I hope you are enjoying the Paralympics which have just started in Rio, and I hope you enjoyed the able bodied Olympics earlier in the summer. I know I did … except a got a nagging feeling towards the end.
Now don’t take this the wrong way, I have enormous admiration for all the athletes. They dedicate their lives to hard training and tough competitions. But as a country, we bought those medals. There were 67 of them they cost us, on average, £4 million each. That’s the cost of funding professional athletes and the backroom staff for four years.
The cycling team were fantastic again, weren’t they? And yet they didn’t perform so well at the international championships in between Olympic Games. In my mind it’s a classic problem of managerialism – you are measured against target. The target was Olympic gold medals, so they made sure the team peaked every four years. If you truly loved sport, surely you would want to win in every competition – like Usain Bolt.

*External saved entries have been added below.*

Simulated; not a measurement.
{"formula": "ZnPd2AuO6", "space_group": "Cmmm", "property": "plasma frequency and Fermi velocity", "method": {"name": "r²SCAN", "program": "The DFT code and BoltzTraP2 26.3.1", "known_error": "In our tests on 28 metals, its plasma frequencies missed the measured ones by 13% in the median and were mostly too high, most of all in the magnets Fe and FeSn, at 1.7 and 2.6 times the measured."}, "notes": ["BoltzTraP2 interpolated the bands from 420 irreducible k-points. The sums over the Fermi surface are at 300 K, without spin–orbit coupling. The plasma frequency is Drude's, unscreened. All electrons are taken to have one mean free path λ, which isn't calculated. Correlations that make electrons heavier are left out.", "These are the figures of the magnetic order that is given, and can change much with that order.", "The remaining notes are on the crystal's structure and ground state.", "Without a U, r²SCAN can turn an insulating oxide or halide with moments into a metal.", "r²SCAN can give a metal moments that are too large, or that the real one lacks, and can choose the wrong order."], "structure": {"cell": {"a": 7.051, "b": 9.952, "c": 3.253}, "sites": [["Zn", "2a", 0, 0, 0], ["Pd", "4f", 0.25, 0.25, 0.5], ["Au", "2b", 0.5, 0, 0], ["O", "4j", 0, 0.1481, 0.5], ["O", "8p", 0.2091, 0.3706, 0]], "relaxed_in": "r²SCAN", "starting_structure": "a calculated one, made by putting other elements into a structure from the Materials Project or the Crystallography Open Database and relaxing it with the learned potential PET-OMat"}, "values": {"plasma_frequency_eV": 1.82, "rms_fermi_velocity_1e5_m_per_s": 3.7, "resistivity_times_mean_free_path_1e-16_ohm_m2": 58.2, "lowest_plasma_frequency_eV": 0.57, "highest_plasma_frequency_eV": 2.95, "resistivity_times_mean_free_path_along_best_axis_1e-16_ohm_m2": 23.1, "resistivity_times_mean_free_path_along_worst_axis_1e-16_ohm_m2": 396}, "ground_state": {"method": "r²SCAN", "program": "dft", "energy_above_hull_meV_per_atom": 34, "magnetic_order": "antiferromagnetic"}, "notes_on_the_results": {"notes": ["The plasma frequency is 2.95 eV along c, 0.96 along b and 0.57 along a, with a root mean square of 1.82. On their own k-mesh, these sums have 0.11 states per eV and atom at the Fermi level.", "The resistivity times λ is 23.1 × 10⁻¹⁶ Ω m² along c, 171 along b and 396 along a, with a harmonic mean of 58.2."]}, "run_times": {"this_property": ["r²SCAN single point with band energies, 5 runs (20 atoms, 384 k-points, spin-polarised): from 32 s (bands at 72 k-points) to 78 s (bands at 320 k-points) on 16 vCPUs (AMD EPYC), summing to 4.6 min.", "BoltzTraP2, band interpolation and Boltzmann transport, 3 runs (20 atoms, 10 bands): from 3 s (72 irreducible k-points) to 3 s (420 irreducible k-points) on 4 vCPUs (Intel Xeon), summing to 9 s.", "Together these used 74 vCPU-minutes."]}}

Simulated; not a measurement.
{"formula": "BP", "space_group": "F-43m", "property": "the optical frequencies, with the atoms that move in each", "method": {"name": "lattice dynamics at Γ, starting from the crystal as relaxed in rVV10", "program": "VASP 6.6.1", "run_in": "rVV10", "as_run": ["VASP calculated the vibrations at Γ from displacements in rVV10, for the relaxed crystal."], "in_general": "The harmonic frequencies at the zone centre of the primitive cell are calculated in the ground state's own method and magnetic order, for a metal or an insulator. They leave out the longitudinal shift, anharmonicity and the rest of the zone, so they can't show that a crystal is stable. Against 15 or more crystals' measurements, r²SCAN's and HSE06's highest frequency was typically 2 or 3% off, more if soft. Our DFT code gives the force constants, or VASP the forces on displaced atoms, from which our own scripts take them. The scripts impose the crystal's symmetry and the acoustic sum rule, and find the modes."}, "notes": ["VASP calculated the vibrations at Γ from displacements in rVV10, for the relaxed crystal."], "structure": {"cell": {"a": 4.566}, "sites": [["B", "4a", 0, 0, 0], ["P", "4c", 0.25, 0.25, 0.25]], "relaxed_in": "rVV10", "starting_structure": "a measured one from the Crystallography Open Database"}, "values": {"lowest_optical_vibration_at_Γ_in_cm⁻¹": 792, "highest_vibration_at_Γ_without_the_longitudinal_shift_in_cm⁻¹": 792}, "notes_on_the_results": {"notes": ["Optical vibrations at Γ in cm⁻¹: 792 (×3). Its kinetic energy is 74% B and 26% P. In a polar crystal these are the transverse frequencies.", "Each element's frequency in cm⁻¹, if one of its atoms moved in every primitive cell, all in step, with the other atoms held, as a root mean square over sites and directions: B 682 and P 403. That leaves out the forces between an atom and its own copies, the nearest 3.2 Å away, so an atom that moved alone could be far faster. The root mean square of all the frequencies at Γ, with the three acoustic ones as zero, is 560 cm⁻¹."]}, "run_times": {"this_calculation": ["VASP, rVV10 forces in one displaced cell for Γ phonons, 2 runs (2 atoms, 7×7×7 k-mesh): 8 to 20 s each on 16 vCPUs (AMD EPYC)."]}}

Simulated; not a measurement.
{"formula": "ThCu5Sn", "space_group": "Pnma", "property": "Mössbauer parameters", "of": {"nucleus": "119Sn"}, "method": {"name": "r²SCAN", "program": "dft", "known_error": "In our tests its isomer shifts missed 27 measured ones by 0.12 mm/s on average, and its splittings were typically a quarter off, and too large for tin(II)."}, "notes": ["The parameters are for atoms at rest. Velocities are for the γ ray of 23.87 keV. The splitting has the sign of eQVzz, for the excited level's tabulated quadrupole moment Q of −132 mb (Stone, IAEA, INDC(NDS)-0833, 2021).", "The isomer shift is against CaSnO₃ or SnO₂, from the density at the nucleus by a straight line that is fitted to the measured shifts of 27 sites. How well it ranks similar crystals hasn't been tested.", "Spin–orbit coupling is left out, which can move the gradients at and beside Th and Sn. In our tests it moved some heavy elements' by next to nothing, and Bi's in Bi₂Se₃ by over half."], "structure": {"cell": {"a": 8.295, "b": 5.062, "c": 10.567}, "sites": [["Th", "4c", 0.2495, 0.25, 0.0566], ["Cu", "4c", 0.0688, 0.25, 0.6073], ["Cu", "4c", 0.3216, 0.25, 0.7449], ["Cu", "4c", 0.42, 0.25, 0.5184], ["Cu", "8d", 0.0727, 0.5014, 0.8133], ["Sn", "4c", 0.1351, 0.25, 0.3587]], "relaxed_in": "r²SCAN", "starting_structure": "a calculated one from the Materials Project"}, "values": {"sites": {"Sn": {"isomer_shift_mm_per_s": 1.53, "quadrupole_splitting_mm_per_s": 0.73, "Vzz_1e21_V_per_m2": -8.76, "asymmetry": 0.08, "Vzz_axis": "towards a neighbouring Cu"}}}, "ground_state": {"method": "r²SCAN", "program": "dft", "energy_above_hull_meV_per_atom": 3, "magnetic_order": "none"}, "notes_on_the_results": {"notes": ["By Löwdin's projections, Sn's valence shell holds 1.41 s and 3.37 p electrons, of which the p orbital along the axis of Vzz holds 1.15 electrons, and the two across it 1.11 each on average. These counts move charge from anions to cations, so they compare only between sites with like neighbours, and to about 0.03 electron. In our tests an imbalance of under 0.2 electron followed the gradient poorly. In a few test crystals an s electron was worth about +3.6 mm/s of shift, and a p electron −0.4."]}, "run_times": {"this_property": ["r²SCAN single point with electric field gradients, 2 runs (28 atoms): 52 s (120 k-points) and 1.8 min (240 k-points) on 16 vCPUs (Intel Xeon).", "r²SCAN single point (28 atoms, 200 k-points): 41 s on 16 vCPUs (AMD EPYC).", "Together these used 54 vCPU-minutes."]}}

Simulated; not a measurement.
{"formula": "La2MnAgAs2O2", "space_group": "P-4m2", "property": "magnetocrystalline anisotropy and orbital moments", "method": {"name": "r²SCAN with spin–orbit coupling, by second variation with a local stand-in for r²SCAN's exchange–correlation kernel in the spins' response", "program": "dft", "known_error": "On 20 ferromagnetic metals in our tests, given their measured structures and orders, it had the measured easy direction for 15 and the anisotropy constant within a factor of two for 10, but another order can reverse its sign."}, "notes": ["These values belong to the calculated collinear order, which may well not be the real one, and another order would have others.", "Orbital moments are means over a site's atoms, within atomic spheres, in second variation, and positive where parallel to the atom's spin.", "The finest k-mesh has 2,592 points, with 94 empty bands and a smearing of 0.1 eV.", "The anisotropy is for 0 K, and includes the dipolar energy. We haven't tested the orbital moments against measurements.", "The remaining notes are on the crystal's structure and ground state.", "r²SCAN can give a metal moments that are too large, or that the real one lacks, and can choose the wrong order."], "structure": {"cell": {"a": 4.142, "c": 9.135}, "sites": [["La", "2g", 0, 0.5, 0.3696], ["Mn", "1a", 0, 0, 0], ["Ag", "1b", 0.5, 0.5, 0], ["As", "2g", 0, 0.5, 0.8268], ["O", "1c", 0.5, 0.5, 0.5], ["O", "1d", 0, 0, 0.5]], "relaxed_in": "r²SCAN", "starting_structure": "a calculated one from the Open Quantum Materials Database"}, "values": {"anisotropy_constant_MJ_per_m3": -0.53, "anisotropy_energy_meV_per_magnetic_atom": -0.52, "easy_plane_at_right_angles_to": "c", "direction_is_clear_of_the_k_point_error": true, "field_that_turns_it_out_of_the_plane_T": 4.5, "spin_magnetisation_T": 0.3, "orbital_moments_μB": {"spins along c": {"Mn": 0.01, "Ag": -0.002, "As": 0.004}, "spins along a": {"Mn": 0.014, "Ag": 0.0, "As": 0.008}}}, "ground_state": {"method": "r²SCAN", "program": "dft", "energy_above_hull_meV_per_atom": 36, "magnetic_order": "ferromagnetic"}, "notes_on_the_results": {"notes": ["Spin–orbit coupling is added to the collinear state by second variation. In r²SCAN the spin moments within atomic spheres are Mn 4.02, As −0.11 μB.", "The spins lie in the plane at right angles to c. Along c they cost 0.52 meV per magnetic atom more, so K = −0.53 MJ/m³, to within about 0.03 from the k-points and their smearing.", "In meV per magnetic atom, the energy along a less that along c is made of −0.46 from spin–orbit coupling in second variation and −0.06 from the dipolar fields of every atom's moment (without a sample's shape). Half the change in each element's spin–orbit energy is La −0.10, Mn +0.00, Ag +0.05, As −0.41, O +0.00. That splits what two elements cause together equally between them, and would add up to the first part if second order were exact.", "As a magnet it has no easy axis, and so no magnetic hardness."]}, "run_times": {"this_property": ["r²SCAN single point with force-theorem magnetic anisotropy (8 atoms, 324 k-points, spin-polarised): 4.1 min on 4 vCPUs (AMD EPYC).", "r²SCAN single point with force-theorem magnetic anisotropy (8 atoms, 324 k-points, 2,592-point k-mesh for the non-self-consistent bands, spin-polarised): 2.1 min on 16 vCPUs (AMD EPYC).", "pymatgen, Ewald sums of magnetic dipoles: 1 s on 4 vCPUs (Intel Xeon).", "Together these used 50 vCPU-minutes."]}}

I know I’m always knocking people for looking back to the ‘good old days’, but I grew up when athletes were amateurs and competed purely for the love of the sport. My heroes growing up were David Hemery and Mary Peters and most of all the fictional Tupper of the Track.
Tupper featured in my brother’s Victor comic. He worked in a factory and did his training running home along the canal eating his fish and chip supper. He ran because he loved running.
In those days you got involved in a sport you liked. If you were good at it you got encouraged, offered extra training and coaching and worked up through local, regional and national squads. Now it seems you go for aptitude tests and they tell which sport you are best suited to. Or which sport you will be most efficient at (note the management speak) and most likely to win a medal.
I have to confess to a difference of opinion with my Other Half over this. She said that if she’d been told to switch to cycling, say, when she was a teenager she would have jumped at the opportunity. Perhaps it was because I was a podgy youngster and always last to be picked for lunchtime footy, but I bought into the Corinthian ideal of playing for the love of the game.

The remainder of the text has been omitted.